I need to do a "~" operation in Python but not taking account of 2's complement. I managed to do that by using XOR, do you know another way to do this? (more efficient)
a = 0b101
b = 0b10101
print bin(a ^ (2 ** a.bit_length() - 1)) #0b10
print bin(b ^ (2 ** b.bit_length() - 1)) #0b1010
That's what ~ does already. The tricky part is that Python has unlimited length integers, so when you invert a number it is sign extended with--at least conceptually speaking--an infinite number of 1's. Meaning you get negative numbers.
>>> bin(~0b101)
'-0b110'
>>> bin(~0b10101)
'-0b10110'
To convert these to unsigned numbers, you need to decide how many bits you care about. Maybe you are working with 8-bit bytes. Then you could AND them with a byte's worth of 1 bits:
>>> bin(~0b101 & 0xFF)
'0b11111010'
>>> bin(~0b10101 & 0xFF)
'0b11101010'
Or if you want to match the exact bit length of the input numbers, your solution is reasonable. For efficiency you could switch the exponent for a left shift. And it might be clearer to use ~ and & instead of ^.

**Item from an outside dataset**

2.080379], [2.65695, 2.931529, 3.943223], [2.614498, 5.718937, 3.953484], [5.412035, 2.911069, 3.965739], [8.355521, 0.177133, 4.013925], [8.370271, 3.008408, 4.270911], [3.239808, 6.471444, 14.265282], [8.271705, -0.931902, 14.221621], [7.656583, 3.072152, 14.220246], [9.937758, 1.41375, 14.532372], [3.772532, 2.463347, 14.274776], [8.036052, 1.077891, 12.316483], [1.789228, 2.226305, 12.310581], [9.72224, 3.311372, 12.338314], [3.468203, 4.447611, 12.329836], [5.739229, 2.749988, 12.241251], [10.03191, 1.355976, 10.299737], [3.774495, 2.44907, 10.291374], [3.223231, 6.415395, 10.29186], [8.307367, -0.908019, 10.295255], [7.77479, 3.049171, 10.334894], [3.564908, 4.431753, 8.237278], [8.581386, -2.913588, 8.354489], [8.058146, 1.085569, 8.32012], [1.820348, 2.2249, 8.282456], [9.735361, 3.286001, 8.24589], [8.253298, -0.922536, 6.395029], [6.821466, 2.955151, 5.311592], [9.962113, 1.407341, 6.149278], [3.801909, 2.425975, 6.296717], [3.360978, 6.395545, 6.339115], [2.812013, 0.078305, 16.691478], [8.377079, 5.728379, 16.676615], [5.552897, 0.037396, 16.71328], [5.635442, 2.879341, 16.386772], [5.555626, 5.768055, 16.636313], [4.17366, 1.517664, 18.615904], [6.990001, -1.345149, 18.601868], [4.137122, 7.166596, 18.591577], [6.947994, 4.318566, 18.588544], [4.140448, -1.339592, 18.681424], [5.550247, 2.928675, 0.038327], [5.53152, 5.73996, 0.045626], [2.707897, 0.098931, 0.023776], [8.366998, 5.73669, 0.049193], [5.561116, 0.092657, 0.053468], [6.941152, 4.338216, 2.096107], [4.107493, -1.33161, 2.011642], [4.118836, 1.4935, 1.993178], [6.960742, -1.313811, 2.081182], [4.106662, 7.171271, 2.057738], [8.348648, 5.782094, 3.995101], [5.50171, 0.056952, 4.034676], [-0.030837, 0.108981, 4.221363], [5.435145, 5.798937, 4.085855], [2.772501, 0.097104, 3.962208], [6.058195, 0.824663, 14.267852], [5.447101, 4.716551, 14.222042], [2.012196, 0.252044, 14.220304], [4.291785, -1.410562, 14.533266], [9.423707, 5.281318, 14.280288], [5.210434, 6.735401, 12.313334], [7.442646, 5.05422, 12.322164], [4.064994, 0.491526, 12.331092], [6.291552, -1.205166, 12.337389], [0.099948, -0.074587, 12.242168], [4.350091, -1.479814, 10.308078], [9.435198, 5.305622, 10.308664], [6.060504, 0.736472, 10.326664], [5.462176, 4.739542, 10.32645], [2.111214, 0.216231, 10.273329], [6.301314, -1.187571, 8.25357], [5.780483, 2.724247, 8.42983], [5.244815, 6.665752, 8.295964], [7.509617, 4.988339, 8.338105], [4.120604, 0.472394, 8.240213], [5.90088, 4.397079, 6.29254], [2.022785, 0.223246, 6.426853], [4.313652, -1.466395, 6.182438], [9.458626, 5.21106, 6.330285], [6.412673, 1.287118, 6.190819]]}, "relaxed_by_dft_angstrom": {"symbols": ["Al", "Al", "Al", "Al", "Al", "Al", "Al", "Al", "Al", "Al", "Al", "Al", "Al", "Al", "Al", "Al", "Al", "Al", "Al", "Al", "Al", "Al", "Al", "Al", "Al", "Al", "Al", "Al", "Al", "Al", "Al", "Al", "Al", "Al", "Al", "Al", "Al", "Al", "Al", "Al", "Al", "Al", "Al", "Al", "Al", "Al", "O", "Al", "Al", "Al", "Al", "Al", "Al", "Al", "Al", "Al", "Al", "Al", "Al", "Al", "Al", "Al", "Al", "Al", "Al", "Al", "Al", "Al", "Al", "Al", "Al", "Al", "Al", "Al", "Al", "Al", "Al", "Al", "Al", "Al", "Al", "Al", "Al", "Al", "Al", "Al", "Al", "Al", "Al", "Al", "Al", "Al", "Al", "Al", "Al", "Al", "Al", "Al", "Al", "Al"], "cell": [[8.470856, -2.823619, 0.0], [2.823619, 8.470856, 0.0], [0.0, 0.0, 20.58118]], "positions": [[8.447458, 2.898125, 16.696672], [2.723426, 2.892692, 16.674772], [2.729237, 5.6767, 16.702109], [8.439601, -2.767341, 16.389186], [8.378238, 0.119975, 16.644383], [9.815185, 4.337083, 18.60501], [4.16232, 4.295193, 18.592764], [6.957062, 1.516348, 18.601618], [1.296322, 1.486539, 18.589015], [9.782038, 1.484308, 18.675086], [8.364579, -2.731909, 0.042412], [8.343075, 0.091648, 0.040779], [8.358237, 2.940447, 0.037747], [2.704326, 2.905111, 0.033916], [2.724089, 5.738585, 0.025945], [1.268549, 1.506239, 2.047569], [9.736622, 1.526655, 1.993873], [9.774179, 4.34464, 2.068014], [4.106685, 4.339767, 2.024416], [6.945724, 1.551973, 2.070382], [2.658592, 2.918107, 3.956933], [2.622199, 5.713659, 3.954698], [5.418707, 2.911254, 4.016783], [8.34715, 0.179288, 4.013226], [8.364246, 3.003639, 4.259229], [3.244002, 6.477152, 14.263193], [8.26591, -0.928687, 14.229266], [7.662257, 3.078879, 14.226866], [9.942937, 1.403544, 14.538772], [3.773049, 2.465852, 14.273425], [8.043603, 1.079943, 12.322449], [1.79098, 2.227535, 12.313135], [9.725297, 3.31435, 12.338311], [3.467669, 4.450621, 12.336267], [5.740046, 2.75606, 12.254342], [10.025409, 1.356376, 10.299468], [3.777201, 2.457405, 10.295942], [3.22965, 6.416727, 10.294125], [8.297413, -0.899004, 10.293534], [7.773825, 3.058515, 10.34352], [3.554568, 4.441178, 8.237469], [8.585549, -2.911705, 8.352622], [8.055001, 1.097384, 8.312173], [1.812212, 2.234449, 8.285917], [9.737216, 3.283407, 8.249354], [8.260935, -0.932108, 6.398992], [6.820789, 2.970751, 5.317005], [9.953359, 1.403443, 6.131754], [3.79032, 2.440109, 6.322084], [3.373145, 6.414452, 6.342334], [2.804942, 0.072113, 16.696272], [8.371398, 5.717486, 16.66931], [5.555478, 0.030392, 16.70662], [5.620796, 2.879794, 16.384184], [5.553463, 5.765589, 16.645684], [4.171132, 1.512969, 18.610705], [6.987167, -1.354878, 18.594147], [4.132864, 7.162194, 18.598878], [6.947108, 4.311611, 18.587868], [4.143585, -1.341371, 18.678119], [5.545768, 2.922571, 0.03521], [5.526095, 5.734009, 0.039702], [2.711011, 0.099761, 0.029981], [8.371041, 5.726575, 0.05062], [5.563295, 0.085293, 0.045898], [6.932892, 4.326803, 2.085528], [4.10988, -1.335331, 1.996829], [4.125527, 1.500134, 2.001661], [6.959862, -1.319678, 2.082417], [4.103392, 7.169129, 2.047554], [8.338684, 5.774182, 3.984479], [5.503015, 0.057168, 4.024488], [-0.040385, 0.1133, 4.232551], [5.425545, 5.799695, 4.0695], [2.765145, 0.093477, 3.940222], [6.058392, 0.830008, 14.265949], [5.446581, 4.721792, 14.231191], [2.018385, 0.256419, 14.222376], [4.297404, -1.417255, 14.534846], [9.426282, 5.286451, 14.271237], [5.21317, 6.736116, 12.31133], [7.440367, 5.059875, 12.328274], [4.06686, 0.488132, 12.330129], [6.291916, -1.200105, 12.335609], [0.102059, -0.064055, 12.237133], [4.354067, -1.480797, 10.299393], [9.433978, 5.304807, 10.305769], [6.062523, 0.749275, 10.327924], [5.464597, 4.744665, 10.328348], [2.114562, 0.226497, 10.276163], [6.302252, -1.196264, 8.241882], [5.791875, 2.73869, 8.432858], [5.258483, 6.677971, 8.286057], [7.509979, 4.989785, 8.319424], [4.131084, 0.479227, 8.245899], [5.879788, 4.415423, 6.29951], [2.047419, 0.237112, 6.421247], [4.325577, -1.476646, 6.150693], [9.461911, 5.188015, 6.321389], [6.43182, 1.287048, 6.192913]]}}], "run_times": ["r²SCAN equation of state in the DFT code (1 atoms): 5 s on 16 vCPUs (AMD EPYC).", "vibrations with the learned potential PET-OMat (108 atoms): 67 s on 16 vCPUs (Intel Xeon).", "search for sites, and vibrations, with the learned potential PET-OMat, 4 runs (88 to 108 atoms): 189 to 714 s each on 16 vCPUs (AMD EPYC).", "r²SCAN relaxation, 18 runs (88 to 109 atoms): 35 to 639 s each on 16 vCPUs (AMD EPYC, Intel Xeon).", "search for the boundary's structure with the learned potential PET-OMat, 3 runs (88 to 100 atoms): 37 to 52 s each on 16 vCPUs (Intel Xeon)."]}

>>> bin(~a & ((1 << a.bit_length()) - 1))
'0b10'
>>> bin(~b & ((1 << b.bit_length()) - 1))
'0b1010'
(I suspect a hardcoded mask like & 0xFFFF will be the right solution in practice. I can't think of a good real world use case for the bit_length()-based answer.)
Another way, though some (including myself) may dispute it's any better, is:
tbl = str.maketrans("01","10")
int(bin(42)[2:].translate(tbl),2)
The first bit just sets up a translation table to invert 1 and 0 bits in a string.
The second bit gets the binary representation (42 -> 0b101010), strips off the 0b at the front, and inverts the bits through translation. Then you just use int(,2) to turn that binary string back into a number.
If you can limit it to a specific width rather than using the width of the number itself, then it's a simple matter of (using the example of 32 bits):
val = val ^ 0xffff